REVIEW | Oppenheimer
Christopher Nolan’s magnum opus Oppenheimer never shies away from treating the Manhattan Project scientists as people who played gods with the creation of the atomic bomb nearly 80 years ago. The allegories are astute, with the film opening with the Greek myth of Prometheus - who stole fire from the Olympian gods; and adding a scene referencing Oppenheimer’s frequently quoted line of Hindu scripture from the Bhagavad-Gita: “Now I am become (sic) Death, the destroyer of worlds.”
Despite this, it does not paint the titular character as an infallible being. Excellently portrayed by Cillian Murphy, Oppenheimer had politics that did not align with the government that handpicked him to be the lead scientist. He was also a known womanizer.
As cinephiles are quite aware, it is rare for a Nolan film to follow a linear structure and Oppenheimer is no exception. The narrative is divided into two parts - “Fission”, presented in black-and-white shows the POV of Lewis Strauss (Robert Downey, Jr.), who chaired the U.S. Atomic Energy Commission (AEC); and “Fusion”, shown in full color focusing on Oppenheimer’s POV. It gets confusing at the beginning of the film but viewers would get the drift eventually on how these two prominent figures in US history eventually became estranged.
The film keeps its fast pace, without viewers realizing three hours have gone by. Seeing the detonation of the first atomic bomb in New Mexico should be filed as one of the best cinematic experiences, especially on an IMAX screen. The script has intricate details, some of which I failed to comprehend - blame it on my dependence on subtitles in streaming platforms.
Murphy nailed his character who struggles with being responsible for the deaths of 70,000 to 135,000 people in Hiroshima and 60,000 to 80,000 people in Nagasaki, Japan. Nolan’s choice not to shoot any scene in Japan nor rehash archival footage of the atomic bomb explosions adds layers of guilt and inner turmoil for the lead character.
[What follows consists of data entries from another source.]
According to r²SCAN, RhPdGe2 in No. 26 has a temperature coefficient of resistivity at 300 K of 0.35 % per K, a volume resistivity at 77 K of 8.4 μΩ·cm, a resistivity of a 8 nm nanowire along the most favorable of the three axes at 300 K of 38 μΩ·cm, a current-weighted carrier mean free path ℓ (300 K) of 5.5 nm, a Drude momentum relaxation time at 300 K of 8.2 fs and a Wiedemann–Franz electronic thermal conductivity at 300 K of 16 W m⁻¹ K⁻¹.
According to r²SCAN, Cs2Zr(IO3)6 in R-3 (at 300 K) has a median mean free path of heat-carrying phonons of 14 nm, a median vg of heat-carrying phonons of 1.8 km/s and a median τ of heat-carrying phonons of 7.6 ps.
According to r²SCAN+rVV10, CdS (cadmium monosulfide) in No. 186 has a r.m.s. amplitude of thermal vibration of Cd along the c-axis at T = 298 K of 0.141 Å, a u_rms of Cd perpendicular to c at 298 K of 0.137 Å, a r.m.s. amplitude of thermal vibration of S along the c-axis at T = 298 K of 0.126 Å and a u_rms of S perpendicular to c at 298 K of 0.123 Å.
According to r²SCAN, HoGa3 in No. 221 has a temperature coefficient of resistivity at 300 K of 0.35 % per K, a volume resistivity at 77 K of 2.8 μΩ·cm, a resistivity of a 8 nm nanowire along the most favorable of the three axes at 300 K of 27 μΩ·cm, a current-weighted carrier mean free path ℓ (300 K) of 7.0 nm, a Drude momentum relaxation time at 300 K of 6.2 fs and a Wiedemann–Franz electronic thermal conductivity at 300 K of 50 W m⁻¹ K⁻¹.
At the r²SCAN level, ZnGeTeO6 in No. 149 shows a mass-specific isochoric heat capacity at 298 K of 0.442 J/(g K).
At the r²SCAN and PBEsol+U level, Cu4FeGe2S7 in No. 5 shows a maximum longitudinal piezoelectric stress coefficient of 0.06 C/m², a largest longitudinal piezoelectric modulus d of 0.5 pC/N, a largest shear piezoelectric strain coefficient of 0.8 pC/N, an absolute value of the hydrostatic piezoelectric charge coefficient of 0.5 pC/N, a piezoelectric voltage constant g33 maximized over crystal orientation of 3.8 mV m/N and a max. thickness-mode k² of 0.0 %.
According to r²SCAN, GaP (gallium monophosphide) in No. 136 has a highest phonon frequency ω_max of 414 cm⁻¹, a highest LO phonon frequency at Γ of 414 cm⁻¹, a phonon band centre of 245 cm⁻¹, a Debye temperature from the mean lattice vibrational frequency of 469 K, a maximum phonon gap width Δω_max of 31 cm⁻¹ and an E_ZPE of 45.5 meV/atom. As measured, GaP (F-43m) has a Debye temperature of 436 K (calorimetric, low-temperature limit). As measured, GaP (zincblende, F-43m) has a zone-centre LO phonon of 402 cm⁻¹ (298 K).
According to r²SCAN+U, α-quartz-type ferric orthophosphate in No. 152 has a mass-specific isochoric heat capacity at 298 K of 0.646 J/(g K).
According to r²SCAN+SOC, RhSbSe in No. 198 (remark: The undoped crystal's own electrons and holes change the coefficient by 10 μV/K or more up to 10¹⁹ per cm³ at 900 K, and the second set's often at heavier doping and lower temperature too. Those values hang on the gap, and on giving electrons and holes the same relaxation time. r2SCAN usually makes a gap too narrow. HSE06 gives these bands a gap of 1.13 eV) has an intrinsic carrier concentration ni at T = 600 K of 9.3e+16 cm^-3 and an intrinsic carrier concentration ni at T = 900 K of 2.7e+18 cm^-3.
According to r²SCAN+SOC, p-type conduction in PbSn3Te4 in No. 221 (remark: The undoped crystal's own electrons and holes change the coefficient by 10 μV/K or more up to 10¹⁹ per cm³ at 300 K, up to 10¹⁹ at 600 K and up to 10²⁰ at 900 K, and the second set's often at heavier doping and lower temperature too. Those values hang on the overlap, and on giving electrons and holes the same relaxation time. r2SCAN can close a real gap. HSE06 gives these bands no gap) has a maximum PF/τ at 300 K of 47 ×10¹⁰ W/(m K² s), a maximum PF/τ at 600 K of 100 ×10¹⁰ W/(m K² s) and a maximum PF/τ at 900 K of 140 ×10¹⁰ W/(m K² s).
According to r²SCAN, beta-triboron silicide has a mean force-constant self-term for Si of 239 N/m and a mean force-constant self-term for B of 345 N/m.
According to r²SCAN+SOC, conduction electrons in BaLa2TiN4 in No. 63 has an absolute Seebeck coefficient S(T = 900 K) at doping level N = 1e+18 cm⁻³ of -652 uV/K, an absolute Seebeck coefficient S(T = 900 K) at doping level N = 1e+19 cm⁻³ of -457 uV/K, an absolute Seebeck coefficient S(T = 900 K) at doping level N = 1e+20 cm⁻³ of -264 uV/K and an absolute Seebeck coefficient S(T = 900 K) at doping level N = 1e+21 cm⁻³ of -96 uV/K.
At the r²SCAN level, DyGa6 in No. 125 shows a volume of 19 A^3/atom.
At the HSE06+SOC level, GeAs2 in Pbam shows an intrinsic Seebeck coefficient at 600 K of -537 uV/K and an intrinsic Seebeck coefficient at 900 K of -360 uV/K.
According to HSE, conduction electrons in beta′-diarsenic tritelluride has an absolute Seebeck coefficient S(T = 900 K) at doping level N = 1e+18 cm⁻³ of -201 uV/K, an absolute Seebeck coefficient S(T = 900 K) at doping level N = 1e+19 cm⁻³ of -390 uV/K, an absolute Seebeck coefficient S(T = 900 K) at doping level N = 1e+20 cm⁻³ of -249 uV/K and an absolute Seebeck coefficient S(T = 900 K) at doping level N = 1e+21 cm⁻³ of -98 uV/K.
At the r²SCAN and r²SCAN+rVV10 level, HfTiS4 in No. 10 shows an electronic dielectric constant of 10.8, an ionic part of the relative permittivity of 149, a refractive index n of 3.29, a birefringence Δn of 1.153, a below-bandgap Fresnel reflectance of 0.285 and an electronic dipole polarizability of 22.9 Å³ per formula unit.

Nudity might have been in excess but it does serve a role in making the audience uncomfortable. Oppenheimer was stripped of his clothes before a government probe - much like his dignity.
There’s no flaw to spot on the powerhouse cast. Emily Blunt, who portrays Oppenheimer’s common-law partner Kitty, is a standout. And she does not even have to have a line. She can just stare at you to oblivion.
Oppenheimer ends with a disturbing note about how the science and politics of the 20th Century led to the film’s probable gruesome sequel. It’s no spoiler. Just watch the news.
Oppenheimer is now showing in Philippine cinemas. It’s R-16.